On the 8th day of the 12th month, in the reign of Man-Ti, A.D. 593, occurred one of the most remarkable events in the history of our race. An edict was issued that the various texts then in circulation should be collected and engraved on wood, to be printed and published. Here began the art of printing, but it was not till a blacksmith named Pe-Ching, three or four hundred years later, invented movable types that the astounding possibilities of the invention were seen. Off hats to the memory of that learned blacksmith! Tall oaks from little acorns grow; but surely never before nor since has the world seen such stupendous results from so small a change as that of substituting little pieces of wood, each with one character upon it, for larger pieces which contained many.
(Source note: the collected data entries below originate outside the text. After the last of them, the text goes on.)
Simulation summary

MACE-MPA-0 (machine-learned potential) predicts that Te2Ta2O9 [Fdd2] (remark: without LO-TO splitting) has a highest phonon wavenumber at q = 0 (without LO–TO splitting) of 856 cm^-1.
GFN1-xTB (tight binding) predicts that 4H diamond (carbon) (remark: without LO-TO splitting) has a highest phonon wavenumber at q = 0 (without LO–TO splitting) of 1325 cm^-1. As measured, C (diamond, Fd-3m) has a highest zone-centre phonon of 1332 cm⁻¹ (single crystal, T2g, Raman).
PET-MAD-S 1.6 (machine-learned potential) gives In1 Li1 Y2 Zn8 [Pmmm] (remark: without LO-TO splitting) a highest phonon wavenumber at q = 0 (without LO–TO splitting) of 328 cm^-1.
PBE+D4+U predicts that ZnO (zinc(II) oxide) [F-43m] (remark: without LO-TO splitting) has a highest phonon wavenumber at q = 0 (without LO–TO splitting) of 396 cm^-1. As measured, ZnO (P63mc) has a highest zone-centre phonon of 551.7 cm⁻¹ (single crystal, 10 K, inelastic neutron scattering).
DFT (PBE) predicts that Lu1 O3 Sc1 [R32] (remark: without LO-TO splitting) has a highest phonon wavenumber at q = 0 (without LO–TO splitting) of 602 cm^-1.
DFT (PBE) predicts that Au1 Ga2 [Fm-3m] (remark: without LO-TO splitting) has a highest phonon wavenumber at q = 0 (without LO–TO splitting) of 137 cm^-1.
DFT (PBE) predicts that NiAl3 [I4/mmm] (remark: without LO-TO splitting) has a highest phonon wavenumber at q = 0 (without LO–TO splitting) of 366 cm^-1.
DFT (PBE) predicts that altaite (lead(II) telluride) (remark: without LO-TO splitting) has a highest phonon wavenumber at q = 0 (without LO–TO splitting) of 25 cm^-1. In experiments on it, the highest zone-centre phonon is 31.46 cm⁻¹ (rocksalt, 296 K, inelastic neutron scattering).
PET-OMAD-S (machine-learned potential) predicts that ordered Ta<sub>0.375</sub>Nb<sub>0.625</sub>N [Imm2] (remark: without LO-TO splitting) has a highest phonon wavenumber at q = 0 (without LO–TO splitting) of 664 cm^-1.
PET-OMat-S (machine-learned potential) predicts that Mo2 Nb1 P4 Ta1 [Imm2] (remark: without LO-TO splitting) has a highest phonon wavenumber at q = 0 (without LO–TO splitting) of 430 cm^-1.
EAM (force field) predicts that MoSi2-type TaNi<sub>2</sub> (remark: doubtful: it relaxed to a cell whose proportions differ from the given one's by over 8%; without LO-TO splitting) has a highest phonon wavenumber at q = 0 (without LO–TO splitting) of 245 cm^-1.
PET-OMat-S (machine-learned potential) predicts that Mo1 N2 Nb1 [R-3m] (remark: without LO-TO splitting) has a highest phonon wavenumber at q = 0 (without LO–TO splitting) of 518 cm^-1.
DFT results

| Crystal | Symmetry | System | Method | Remark | Result | measured |
|---|---|---|---|---|---|---|
| HgZnS2 | P3m1 | - | SevenNet-0 (machine-learned potential) | - | E_form -0.4 eV/atom | - |
| Pd | Fm-3m | - | LAK | - | atomic volume 16 Å³ per atom | volume 14.71 Å³/atom (diffraction) |
| W2Mo2S3Se5 | P3m1 | +1.5% biaxial strain in the (0001) plane | rSCAN | - | electron effective mass m* 0.70 m_0 | - |
| ordered Mg0.5Cd0.5Ga2O4 | F-43m, #216 | uniaxial [110] strain of +1% | AM05 | doubtful | directional harmonic mean hole mass ⟨1/mh*⟩⁻¹ 2.901 m_0 | - |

DFT results

Sn3Sb2Te6 (C2/m, monoclinic)
functional: PET-OMAD-S (machine-learned potential)
shear modulus (Hill average): 15.87 GPa
Young's modulus (Hill average): 41.85 GPa

HfZrCN (P4/mmm, tetragonal)
functional: MS2
volume: 12 Å³/atom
First-principles data

Calculations on a sheet of BeSiCSe (on the lattice of BeSiCTe) with DFT (PBE) (remark: doubtful) yield a VBM depth below vacuum of 5.3 eV.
| Crystal | System | Theory | Remark | Quadrupole coupling C_Q of ¹⁷O [MHz] | Field-gradient asymmetry η |
|---|---|---|---|---|---|
| low-density a-InGaZnO<sub>4</sub> model with ρ = 5.24 g·cm⁻³ | O atom (neighbours Zn at 1.87 Å (which has 3 O), Zn at 1.98 Å (4 O), Zn at 2.08 Å (4 O), In at 2.20 Å (3 O); 2.55 Å from the defect) at an O vacancy (charge 0; the missing O was bonded to 3 In and 1 Zn; nearest metals In at 1.5 Å, In at 2.0 Å, Zn at 2.8 Å, In at 2.8 Å and In at 3.3 Å) | r2SCAN meta-GGA | such values missed their lab check; a learned potential made the glass | -2.24 | 0.79 |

Calculated properties

formula, method, remark, "log10 rate constant (cm3 molecule-1 s-1, 100 °C, high-P limit)", "log10 rate constant (cm3 molecule-1 s-1, 200 °C, high-P limit)", "log10 rate constant (cm3 molecule-1 s-1, 300 °C, high-P limit)", "log10 rate constant (cm3 molecule-1 s-1, 400 °C, high-P limit)"
gas-phase protolysis Mo(CH2CHCH2)Cp(CO)2 + N2H4 → Mo(CH2CHCH2)(NH2NH)(CO)2 + CpH, transition-state theory with Eckart tunneling on ωB97M-V//ωB97X-D3(BJ), this method missed its lab check on rates, -35.8, -31.4, -28.5, -26.4
gas-phase oxidative addition Ru(CH3)Cp(CO) + SiH2Cl2 → Ru(SiH2Cl)(CH3)CpCl(CO), transition-state theory with Eckart tunneling on PW6B95-D3(BJ)//ωB97X-D3(BJ), "the same calculation in ωB97M-V missed its lab check on rates; part of the path wasn't followed, so the barrier may be higher; overstated, as the saddle lies below the reactants; may be far slower at low pressure; the pair may be trapped as a complex", -10.3, -11.4, -12.2, -12.8
gas-phase ligand exchange Ni(CH2CHCH2)Cp + Zn(C2H5)2 → Ni(C2H5)Cp + Zn(CH2CHCH2)(C2H5), transition-state theory with Eckart tunneling on PW6B95-D3(BJ)//ωB97X-D3(BJ), not checked against measurements, -22.0, -19.2, -17.7, -17.2
the gas-phase protolysis TiF4 + HN(CH3)2 → Ti(N(CH3)2)F3 + HF, transition-state theory with Eckart tunneling on ωB97M-V//ωB97X-D3(BJ), this method missed its lab check on rates, -22.8, -20.8, -19.6, -18.7
gas-phase ligand exchange between HfF4 and SiH2Cl2 to form HfClF3 and SiH2ClF, transition-state theory with Eckart tunneling on r²SCAN-D4//ωB97X-D3(BJ), not checked against measurements, -18.1, -17.3, -16.8, -16.3
the gas-phase silylation TiBr4 + SiH4 → Ti(SiH3)Br3 + HBr, transition-state theory with Eckart tunneling on ωB97M-V//ωB97X-D3(BJ), not checked against measurements, -39.1, -33.3, -29.5, -26.8
gas-phase ligand exchange between WOCl4 and Zn(C2H5)2 to form WO(C2H5)Cl3 and Zn(C2H5)Cl, transition-state theory with Eckart tunneling on PW6B95-D3(BJ)//ωB97X-D3(BJ) (ωB97X-V for some structures), "not checked against measurements; overstated, as the saddle lies below the reactants; another path may be far faster", -12.2, -12.9, -13.3, -13.6
gas-phase silylation reaction TiBr4 + SiHCl3 → Ti(SiCl3)Br3 + HBr, transition-state theory with Eckart tunneling on ωB97M-V//ωB97X-D3(BJ), not checked against measurements, -42.5, -36.4, -32.4, -29.6
protolysis reaction NbF5(g) + (CH3)3CNH2(g) → Nb((CH3)3CNH)F4(g) + HF(g), transition-state theory with Eckart tunneling on PW6B95-D3(BJ)//ωB97X-D3(BJ), the same calculation in ωB97M-V missed its lab check on rates; the pair may be trapped as a complex, -19.4, -18.3, -17.6, -17.0
the gas-phase ligand exchange Pt(CH3)3Cp + AlH3 → PtH(CH3)3 + AlH2Cp, transition-state theory with Eckart tunneling on ωB97M-V//ωB97X-D3(BJ), not checked against measurements; one step's saddle wasn't found in DFT; the pair may be trapped as a complex, -19.9, -17.3, -15.9, -15.5
gas-phase silylation reaction GeCl4 + Si2H6 → GeCl3SiH3 + SiH3Cl, transition-state theory with Eckart tunneling on ωB97M-V//ωB97X-D3(BJ), not checked against measurements, -45.3, -38.7, -34.4, -31.3
the gas-phase protolysis MoCp(CO)2(NO) + HI → MoI(CO)2(NO) + CpH, transition-state theory with Eckart tunneling on PBE0-D3(BJ)//ωB97X-D3(BJ), the same calculation in ωB97M-V missed its lab check on rates, -25.9, -23.5, -21.8, -20.6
Crystal, Method, Remark, Result
"a-Hf–Si–Zr–O (22.7 at.% Hf, 6.3 at.% Si, 4.3 at.% Zr and 66.7 at.% O)", r²SCAN+rVV10, a learned potential made the glass, mass density (ρ) 7.468 g/cm^3; modulus of elasticity 130 GPa; avg. CN of cations 5.88; mean bond distance 2.042 angstrom; energy of formation from the elements -3.56 eV per atom
a-AsTeSe (atomic ratio As:Te:Se = 23:50:26.9), a learned potential, -, mass density (ρ) 5.128 g/cm^3; number density 30.17 atoms/nm³; average coordination 2.35
"a-Si–Sr–O–N (32.2 at.% Si, 5.7 at.% Sr, 45.9 at.% O and 16.1 at.% N)", r²SCAN with HSE06's shift, a learned potential made the glass, calculated band gap energy by the Tauc method 5.49 eV; refractive index at 633 nm 1.648
"a-Hf–Sr–O–N (26.4 at.% Hf, 16.2 at.% Sr, 34.5 at.% O and 23 at.% N)", r²SCAN with HSE06's shift, a learned potential made the glass, calculated band gap energy by the Tauc method 3.55 eV; refractive index at 633 nm 2.192
"a-Hf–Mg–Al–La–O (22.6 at.% Hf, 5.1 at.% Mg, 4.7 at.% Al, 4 at.% La and 63.5 at.% O)", r2SCAN meta-GGA, a learned potential made the glass, static relative permittivity 19.1
"a-Sn–Zn–Mg–O (21.3 at.% Sn, 10.2 at.% Zn, 7.9 at.% Mg and 60.6 at.% O)", r2SCAN meta-GGA, a learned potential made the glass, static relative permittivity 14.5
"a-Ga–Zn–In–Sn–O (19.8 at.% Ga, 9.5 at.% Zn, 9.1 at.% In, 2.9 at.% Sn and 58.7 at.% O)", r2SCAN meta-GGA, a learned potential made the glass, static relative permittivity 13.4
"a-Hf–Ti–Sc–O (23.1 at.% Hf, 7.5 at.% Ti, 3.4 at.% Sc and 66.1 at.% O)", r2SCAN meta-GGA, a learned potential made the glass, static relative permittivity 23.2
amorphous Ta71Zr18Al6Si5 oxide, r²SCAN with HSE06's shift, a learned potential made the glass, calculated band gap energy by the Tauc method 4.72 eV; refractive index at 633 nm 2.054
"a-Hf–Ta–Ba–O (19.8 at.% Hf, 10.1 at.% Ta, 2.6 at.% Ba and 67.5 at.% O)", r²SCAN+rVV10, a learned potential made the glass, mass density (ρ) 8.643 g/cm^3; modulus of elasticity 128 GPa; avg. CN of cations 6.48; mean bond distance 2.155 angstrom; energy of formation from the elements -3.49 eV per atom
"a-Ta–Al–Hf–O (17.4 at.% Ta, 10.6 at.% Al, 4.2 at.% Hf and 67.8 at.% O)", r²SCAN with HSE06's shift, a learned potential made the glass, calculated band gap energy by the Tauc method 4.85 eV; refractive index at 633 nm 1.990
"a-Hf–Al–O (24.3 at.% Hf, 10.9 at.% Al and 64.9 at.% O)", r²SCAN with HSE06's shift, a learned potential made the glass, calculated band gap energy by the Tauc method 5.65 eV; refractive index at 633 nm 1.993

That blacksmith has revolutionized the world. I shall never pass one of the craft again without honoring him as distantly related to Pe-Ching by virtue of his calling. Vulcan has done much in the past in his smithy, forging the thunderbolts of war, but put all such weapons together and I will back the movable types of Pe-Ching for victory.

China carries the principle of home rule to a greater extent even than the United States do, for each province not only manages its own local affairs and levies its own taxes, but also supports its only army and navy. This would seem fatal to the organization of solid, vital forces; but as the Chinese have passed farther beyond the barbarous thirst for so-called "glory" (disgrace, rather) than western nations, it is not essential that either army or navy should be efficient. Indeed, the less so the better.

I trust, however, the Chinese cannot rob the Republic of the credit of having the poorest navy and smallest army among the nations, for this I consider perhaps the foremost evidence that America gives to the world that she is worthy to lead our race to nobler issues than those which have so largely occupied it in the past.